NCDEX’s move can be seen as an attempt to compete on price. The commodity futures market is already on its way to a monopolistic regime and if anything, the regulator should encourage competition. And competing on price is among the most commonly used strategies by new entrants and players with low market share.
A good example of this is the BATS Exchange, a relatively new entrant in the US securities market, which faced competition from giants such as the New York Stock Exchange (NYSE) and Nasdaq. It wooed Nasdaq and NYSE traders by paying them for redirecting orders of securities listed on the two incumbent exchanges. It had to spend millions of dollars to compensate traders, but the investment is now paying off—it now ranks as the third largest securities exchange in the world.
In India, currently both the National Stock Exchange of India Ltd and MCX Stock Exchange have waived transaction fees for currency futures trades. Similarly, in the GSM (global system for mobile communications) wireless market, the new entrant, Reliance Communications Ltd, is offering free minutes on its network to attract customers. If the regulators of these respective markets stepped in and demanded higher prices, customers of these services would suffer and it would be seen as an attempt to favour the incumbent.
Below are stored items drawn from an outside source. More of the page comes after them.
DFT results

Crystal & Symmetry & System & Theory & Remark & Result & observed \\
\hline
AgCuSe & P4/nmm & - & PBE & doubtful: it includes the strain energy of another functional's geometry & formation enthalpy -0.02 eV atom⁻¹ & - \\
ScAlO$_3$ & P3m1, no. 156 & - & MACE-MPA-0+D3(BJ) (machine-learned potential) & - & formation enthalpy -3.34 eV atom⁻¹ & - \\
Ti$_3$TaSi$_4$ & Pmmm, no. 47 & - & PBEsol & - & density ρ 6.256 g/cm³; average distance from each atom to its closest neighbor 2.586 Å; lattice constant a 3.555 Å; unit cell dimension b 4.316 Å; lattice parameter c 7.557 Å; average nearest-neighbor distance at the 12-coordinate Ta site 2.763 Å & - \\
CoNi2Si6 & Immm & - & RPBE & - & N(E$_F$) 0.144 states/eV per atom & - \\
Ni$_8$CoFe$_2$Mn & Pmm2, no. 25 & +0.8% biaxial strain in the (010) plane & PBE & - & V/N 11.3 Å³/atom & - \\
ordered Si$_{1.5}$Ge$_{0.5}$C & Pm, no. 6 & - & PBE & - & formation enthalpy 0.20 eV atom⁻¹ & - \\
β-Si$_3$N$_4$ & - & -0.8% biaxial strain in the (0001) plane & PBE & doubtful: it includes the strain energy of another functional's geometry & E$_{strained}$ − E$_{unstrained}$ 9.822 meV/atom & - \\
BaNi2PAs & P4mm & - & MACE-MPA-0 (machine-learned potential) & - & minimum optical phonon frequency ω$_{min}$ at the Γ point (imaginary modes negative) 94.68 cm-1 & - \\
Al$_3$PAs$_2$ & Imm2, no. 44 & - & GFN1-xTB (tight binding) & without LO-TO splitting & highest-frequency Γ mode without LO–TO splitting 404 cm-1 & - \\
ScSbO$_4$ & P$\bar{4}$m2, no. 115 & - & revTPSS & - & computed bandgap 0.18 eV & - \\
V$_4$CoMnO$_8$ & I$\bar{4}$, no. 82 & - & PBE+U & - & lattice constant a 6.130 Å; lattice parameter c 8.515 Å & - \\
Cl2 In1 P2 V1 & Pm & (100) plane strained biaxially by +1%, remaining dimensions unchanged & rev-vdW-DF2 & - & maximum local spin moment 1.765 μB; E$_{strained}$ − E$_{unstrained}$ 0.828 meV/atom; mean in-plane stress (negative in compression) 0.817 GPa & - \\
Al$_2$GaN$_3$ & P3m1, no. 156 & -1% biaxial strain in the (0001) plane & PBE & - & direction-averaged hole mass m$_h$ (harmonic mean) 0.699 m_e; E$_{strained}$ − E$_{unstrained}$ 3.132 meV/atom; mean in-plane stress (negative in compression) -4.505 GPa & - \\
ordered Ge$_{0.25}$Si$_{0.75}$ & P3m1, no. 156 & -1.2% biaxial strain in the (0001) plane & GLLB-SC & - & direction-averaged hole mass m$_h$ (harmonic mean) 0.233 m_e & - \\
NiPdMnFe & Pmmm, no. 47 & +1% uniaxial strain along [010] & PET-OMat-S (machine-learned potential) & - & V/N 13.0 Å³/atom & - \\
fluorite-type Ga$_2$Pt & Fm$\bar{3}$m, no. 225 & - & PBE & without LO-TO splitting & highest-frequency Γ mode without LO–TO splitting 164 cm-1 & - \\
ordered InP$_{0.25}$As$_{0.5}$Sb$_{0.25}$ & Amm2, no. 38 & - & GFN1-xTB (tight binding) & without LO-TO splitting & highest-frequency Γ mode without LO–TO splitting 326 cm-1 & - \\
Al$_3$Ga$_3$AsP$_5$ & P1, no. 1 & at 2 GPa & PBE & - & direction-averaged hole mass m$_h$ (harmonic mean) 0.268 m_e & - \\
CdS & F$\bar{4}$3m, no. 216 & on the lattice of CdSe & PBEsol & - & Poisson's ratio ν$_H$ in the Hill approximation 0.243; longitudinal sound velocity v$_l$ (polycrystalline) 3.706 km s⁻¹; speed of sound (shear waves, polycrystal) 2.159 km s⁻¹; Debye temperature (elastic) 234.6 K & unstrained CdS (P63mc): Poisson's ratio = 0.364 (isotropic average of measured elastic constants), longitudinal speed of sound = 4.47 km/s, Debye temperature = 219 K; unstrained CdS (wurtzite, P63mc): transverse speed of sound = 1.84 km/s \\
CrMo$_2$N$_3$ & R$\bar{3}$c, no. 167 & - & MACE-MPA-0 (machine-learned potential) & - & bulk modulus B$_0$ 359 GPa & - \\
CdSnTe$_2$ & P4/mmm, no. 123 & - & PBEsol+D3(BJ) & - & minimum optical phonon frequency ω$_{min}$ at the Γ point (imaginary modes negative) 30.65 cm-1 & - \\
ZrSnS4 & - & sheet & PBEsol & without LO-TO splitting & highest-frequency Γ mode without LO–TO splitting 347 cm-1 & - \\
Ta$_4$HfC$_5$ & R$\bar{3}$m, no. 166 & - & r2SCAN & - & computed bandgap 0.00 eV & - \\
MgGeSi & R3m & - & PBE & - & V/N 20.4 Å³/atom & - \\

MACE-MPA-0 (machine-learned potential) gives Ga(Al) (next to 6 Al and 4 Ni) in CaNi5Al7 [C2] (sublattice concentration 1/14) a ΔE_sub of 0.14 eV. HSEsol gives Ga2AlSb3 [Cmc21] a calculated band gap of 0.94 eV. r²SCAN gives Li(Ni) in Pt3NiCuAl3 [R3] (sublattice concentration 1/4) an electronic density of states near the Fermi level (within about 0.4 eV) of 0.393 states/eV per atom. DFT-LDA gives Br(Cl) in Cs2CdSnCl6 [Fm-3m] (sublattice concentration 1/18) (remark: doubtful: it includes the strain energy of another functional's geometry) a ΔE_sub of 0.22 eV. HSE gives a neutral In-on-Se antisite (next to 1 Ge and 3 In) in SnGeIn4Se8 [R3m] (28-atom cell, from the pure elements) (remark: doubtful: it includes the strain energy of another functional's geometry) a ΔE_f of 1.34 eV. optPBE-vdW predicts that the Ga5NPAs3(100) surface [Imm2] (7.6 Å thick) (remark: doubtful: it includes the strain energy of another functional's geometry) has a surface energy per unit area of 0.65 J/m2. vdW-DF2 gives Ag(Ga) in V2GaC MAX phase (sublattice concentration 1/8) a ΔE_sub of 0.91 eV. r2SCAN+SOC predicts that the CaHfIr(100) surface [P4/nmm] (11.2 Å thick) has a work function of 3.28 eV. HSE gives C(O) in rutile VO2 (sublattice concentration 1/16) a total magnetic moment per cell of 6 Bohr magnetons and a maximum local spin moment of 1.408 Bohr magnetons. HSE predicts that BaV2P2 [I4/mmm] has an electronic density of states near the Fermi level (within about 0.4 eV) of 0.479 states/eV per atom. HSE predicts that the ordered In0.6Al0.4P(110) surface [C2/m] (14.1 Å thick) has a calculated band gap of 0.00 eV. As measured, In0.6Al0.4P (alloy, P63mc) has a band gap of 2.23 eV (nanostructure, 300 K, photoluminescence). HISS gives the (11-20) surface of K6AsBi [P-6m2] (5.9 Å film) a valence band maximum below the vacuum level of 2.09 eV. SOGGA predicts that the (11-20) surface of Mo3RuCo2Si3 [P3m1] (7.9 Å film) has a work function of 4.43 eV. HSE predicts that the Ag3Zn3In(0001) surface [P63/m] (4.6 Å thick) (remark: doubtful) has an electronic density of states near the Fermi level (within about 0.2 eV) of 0.456 states/eV per atom. r2SCAN+D3(BJ) gives Zr(Te)⁰ (site 4 of 7) in HfZr3STe7 [P3m1] (relative to the pure elements, supercell of 48 atoms) (remark: doubtful: it includes the strain energy of another functional's geometry) a ΔE_f of 3.40 eV. GGA-PBEsol predicts that the Sr3PtGa3Ge2(10-10) surface [P-62m] (18.6 Å thick) has an electronic density of states near the Fermi level (within about 0.2 eV) of 0.520 states/eV per atom. HSE predicts that V(Al)⁰ (site 1 of 4) in In2Al4N3P3 [P1] (24-atom supercell) has an electronic density of states near the Fermi level (within about 0.4 eV) of 0.103 states/eV per atom. r2SCAN+rVV10 predicts that Sr substituting for Ca in Ca3Ag8 [Im-3m] (16.7% Sr) has a calculated energy of the lowest unoccupied state relative to the highest occupied state of 0.000 eV. HSE06+D3 predicts that a free-standing 2D crystal of BiSBr [P21/m] (1-layer) has a cleavage energy of 0.17 J/m2. DFT-LDA predicts that the Nb2Al3(100) surface [C2/m] (6.9 Å thick) has an electronic density of states near the Fermi level (within about 0.2 eV) of 0.519 states/eV per atom. r²SCAN gives the HfZrCTe(11-20) surface [P-3m1] (5.2 Å thick) a surface energy per unit area of 1.66 J/m2. rev-vdW-DF2 predicts that Ge2Bi2Se5 [P-3m1] has a formation energy per atom of -0.32 eV/atom. GGA-PBEsol gives the Zr3N2(0001) surface [R-3c] (7.8 Å thick) an electronic density of states near the Fermi level (within about 0.2 eV) of 0.569 states/eV per atom. r2SCAN+SOC predicts that Sc(Y) (site 1 of 3) in Y5Ag [P4/mmm] (sublattice concentration 1/20) has a ΔE_sub of 0.12 eV. HISS predicts that Sn(Pb) in a sheet of PbI2 (sublattice concentration 1/12) has a calculated widest DOS gap near the Fermi level E_F of 3.031 eV and a calculated energy of the lowest unoccupied state relative to the highest occupied state of 3.031 eV. HSE gives the ordered MgSe0.5Te0.5(110) surface [P4/mmm] (8.6 Å thick) a calculated minimum direct band gap of 1.918 eV. EAM (force field) predicts that TaW3 [Immm] has a G_H of 130.2 GPa, a modulus of elasticity (Hill average) of 337.2 GPa, a Hill-averaged Poisson ratio of 0.295, a longitudinal acoustic velocity (polycrystalline average) of 4.898 km/s, a transverse wave speed c_T in a polycrystalline solid of 2.642 km/s and a Debye temperature derived from elastic moduli of 346.3 K. r²SCAN predicts that V5W4 [I4/mmm] has a V/N of 14.4 Å³ per atom. PBEsol+D3(BJ) predicts that In2Sb4Se4Te5 [Cm] (remark: doubtful: the gap is so narrow that the bands may be crossed or inverted) has a calculated band gap of 0.07 eV. HSE03 gives Ti5Ir6Zn [C2/m] an electronic density of states near the Fermi level (within about 0.4 eV) of 0.480 states/eV per atom. revTPSS predicts that V(Al)⁰ in Ta2AlC MAX phase [P63/mmc] (32-atom supercell) has an electronic density of states near the Fermi level (within about 0.4 eV) of 0.388 states/eV per atom. GGA-PBEsol gives the Co6Al5Ge(010) surface [Cmmm] (12.0 Å thick) an average nearest-neighbor distance of 2.402 Å, a slab thickness between the outermost nuclei of 10.49 Å and a shortest interatomic contact of 2.320 Å.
Calculated properties

Within PBEsol, tetragonal barium yttrium tantalate (space group P4/mmm, #123) (ε_[110] = -1%, uniaxial) (remark: doubtful) is found to have a directionally averaged hole effective mass (harmonic mean) of 0.702 mₑ. hexagonal WNbO4 (space group P-6m2, #187) (-3% (0001) biaxial strain) was studied in PBE+D3(BJ), where its strain component in the direction normal to (0001) equals 1.254 %. Within MACE-MPA-0+D3(BJ) (machine-learned potential), Ga2TeSe (space group P-6m2) (at 8 GPa) (remark: without LO-TO splitting) is found to have a maximum zone-center phonon frequency (no LO-TO splitting) of 321 cm-1. Within PET-OMat-S (machine-learned potential), Al4P2AsN (space group Pmm2) (at 1.5 GPa) is found to have an atomic volume of 18.0 Å3/atom. monoclinic NaLi2Sc3N3Cl3 (space group Cm, #8) (+2.4% (010) biaxial strain) was studied in PBEsol, where its longest center-to-vertex distance in the Li coordination polyhedron equals 2.313 Å and its strain component in the direction normal to (010) equals -0.906 %. Within SCAN, tetragonal KLaNb2O6 (space group P4/mmm, #123) is found to have a computed VBM–CBM gap of 0.00 eV. RuCo (space group Pm) (+1.5% biaxial strain in the (001) plane) was studied in LDA, where its near-Fermi-level density of states (DOS, window half-width ≈ 0.2 eV) equals 1.436 states/eV per atom, its near-EF spin polarization equals -5.59 % and its largest local magnetic moment (spin contribution) equals 1.249 μB. rhombohedral GeSi7 (space group R3, #146) was studied in PBE, where its near-Fermi-level density of states (DOS, window half-width ≈ 0.2 eV) equals 0.096 states/eV per atom. Within PBE+D3(BJ), rocksalt barium selenide (+0.75% (001) biaxial strain) is found to have a computed minimum direct energy gap of 2.111 eV. In experiments on unstrained BaSe (NaCl type, Fm-3m), the smallest direct gap is 3.66 eV (single crystal, 2 K, direct gap at X point). Pd3IrPt2Ge3 (space group Pm) (+3% biaxial strain in the (010) plane) was studied in r2SCAN, where its longest center-to-vertex distance in the Pd coordination polyhedron equals 3.235 Å and its strain component in the direction normal to (010) equals -4.952 %. Within r2SCAN, tetragonal Pb2CuTeO6 (space group I4/m, #87) is found to have a magnetic moment of 0.10 Bohr magnetons per atom. rocksalt lead telluride (space group Fm-3m, #225) (ε_[111] = +0.75%, uniaxial) was studied in PBE, where its strain energy equals 0.231 meV per atom and its axial stress under uniaxial loading (tensile positive) equals 0.285 GPa. tetragonal SrPbHfTiO6 (space group I-4, #82) was studied in PBE (remark: doubtful), where its average electron effective mass equals 0.85 mₑ. Within PBE, trigonal Cd2SeTe (space group P3m1, #156) (+1.6% (0001) biaxial strain) is found to have a strain energy of 3.139 meV per atom and a half-trace of the in-plane stress tensor (compression negative) of 1.064 GPa. Within PBE+D3(BJ), a nanosheet of AlBP2 is found to have a CBM depth below vacuum of 3.64 eV. Within r2SCAN, trigonal NbSiC2 (space group P3m1, #156) is found to have a near-Fermi-level density of states (DOS, window half-width ≈ 0.4 eV) of 0.277 states/eV per atom. wurtzite aluminum nitride (space group P63mc, #186) ((11-20) in-plane biaxial strain of -4.5%, no out-of-plane cell relaxation) was studied in PBE, where its strain energy equals 66.68 meV per atom and its half-trace of the in-plane stress tensor (compression negative) equals -23.86 GPa. Within PBEsol+D3(BJ), orthorhombic Ga2AlAs3 (space group Imm2, #44) (-2% (001) biaxial strain) (remark: doubtful) is found to have an average electron effective mass of 0.07 mₑ. orthorhombic Mo2NbN3 (space group Immm, #71) was studied in PBE, where its crystallographic density Dx equals 8.711 g/cm3, its mean nearest-neighbor separation equals 2.159 Å, its unit cell dimension a equals 3.281 Å, its cell parameter along the b axis equals 4.340 Å, its lattice parameter c equals 8.750 Å and its average of the 6 shortest interatomic distances from the Mo site equals 2.176 Å. Within LDA, orthorhombic Y3In5N8 (space group Cmm2, #35) (remark: doubtful) is found to have a directionally averaged hole effective mass (harmonic mean) of 0.519 mₑ. D019 yttrium trialuminide (-3.6% (0001) biaxial strain) was studied in LDA (remark: without LO-TO splitting), where its maximum zone-center phonon frequency (no LO-TO splitting) equals 321 cm-1. rhombohedral Li5F3Cl2 (space group R-3m, #166) (1.5 GPa) was studied in r2SCAN, where its atomic volume equals 11.0 Å3/atom. Ge5Si3 (space group Cm) was studied in GFN1-xTB (tight binding), where its computed minimum direct energy gap equals 0.633 eV. Within r2SCAN, HfTa5N6 (space group P-6m2) is found to have an atomic volume of 10.8 Å3/atom. A nanosheet of PtZrSSe3 (+1.5% equibiaxial in-plane strain) was studied in GLLB-SC, where its computed VBM–CBM gap equals 1.27 eV. Within r2SCAN, orthorhombic zinc silicon nitride (space group Pna21, #33) (ε_[100] = +1%, uniaxial) is found to have an average electron effective mass of 0.34 mₑ. Within HSE06@PBE, orthorhombic SnSi2O6 (space group C222, #21) (2.5 GPa) is found to have a computed minimum direct energy gap of 5.280 eV. Within PET-OMat-S (machine-learned potential), cubic PtIrGe (space group F-43m, #216) is found to have a frequency of the lowest Γ-point optical mode (negative values denote imaginary frequencies) of 153.9 cm-1. Within r2SCAN, hexagonal NbMoN2 (space group P-6m2, #187) (+6.75% shear deformation between [0001] and [1-100]) is found to have a mean nearest-neighbor separation of 2.141 Å, a shortest center-to-vertex distance in the Nb coordination polyhedron of 2.153 Å and a longest center-to-vertex distance in the Nb coordination polyhedron of 2.306 Å. cubic NbIr3 (space group Pm-3m, #221) (7.5 GPa) was studied in RPBE, where its near-Fermi-level density of states (DOS, window half-width ≈ 0.2 eV) equals 0.389 states/eV per atom and its Fermi velocity averaged over the Fermi surface equals 6.185 10⁵ m/s. trigonal Ca2AsCl (space group P3m1, #156) (+3% (0001) biaxial strain) was studied in PBEsol, where its computed minimum direct energy gap equals 1.839 eV. MoTaS2Se2 (space group P3m1) (on the lattice of MoReS2Se2) was studied in WC, where its near-Fermi-level density of states (DOS, window half-width ≈ 0.2 eV) equals 0.449 states/eV per atom.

Another flawed criticism that’s doing the rounds of the market is that NCDEX would not be able to sustain operations by charging such low fees, since operating costs are much higher. But it must be noted that the exchange is already incurring the operating expenditure required to keep itself running. By lowering fees, it is not adding to its expenses. However, from its current position of little or no turnover in the late evening session, it may garner volumes thanks to lower fees. In other words, it would be better off than it was before the rate cut. Of course, it may still be in losses, but then that’s a business decision for the exchange to take. It is answerable to its board and shareholders about its profitability, not the regulator.
So, why is FMC behaving the way it is with NCDEX?
Financial economist Ajay Shah has a recent blog entry titled: Regulatory Capture of the Forward Markets Commission, which lists press articles on this tussle. Shah seemingly is referring to rival MCX’s influence over the commodity markets regulator.
MCX would be the biggest loser because of the fee cut, and one of its spokesperson has been quoted saying that NCDEX’s move is irrational and that one shouldn’t indulge in “predatory pricing”.
By not giving a suitable explanation on why it wants a stay on NCDEX’s new pricing strategy, FMC has only allowed such rumours to fester. It needs to come clear on its concerns about an exchange charging lower fees.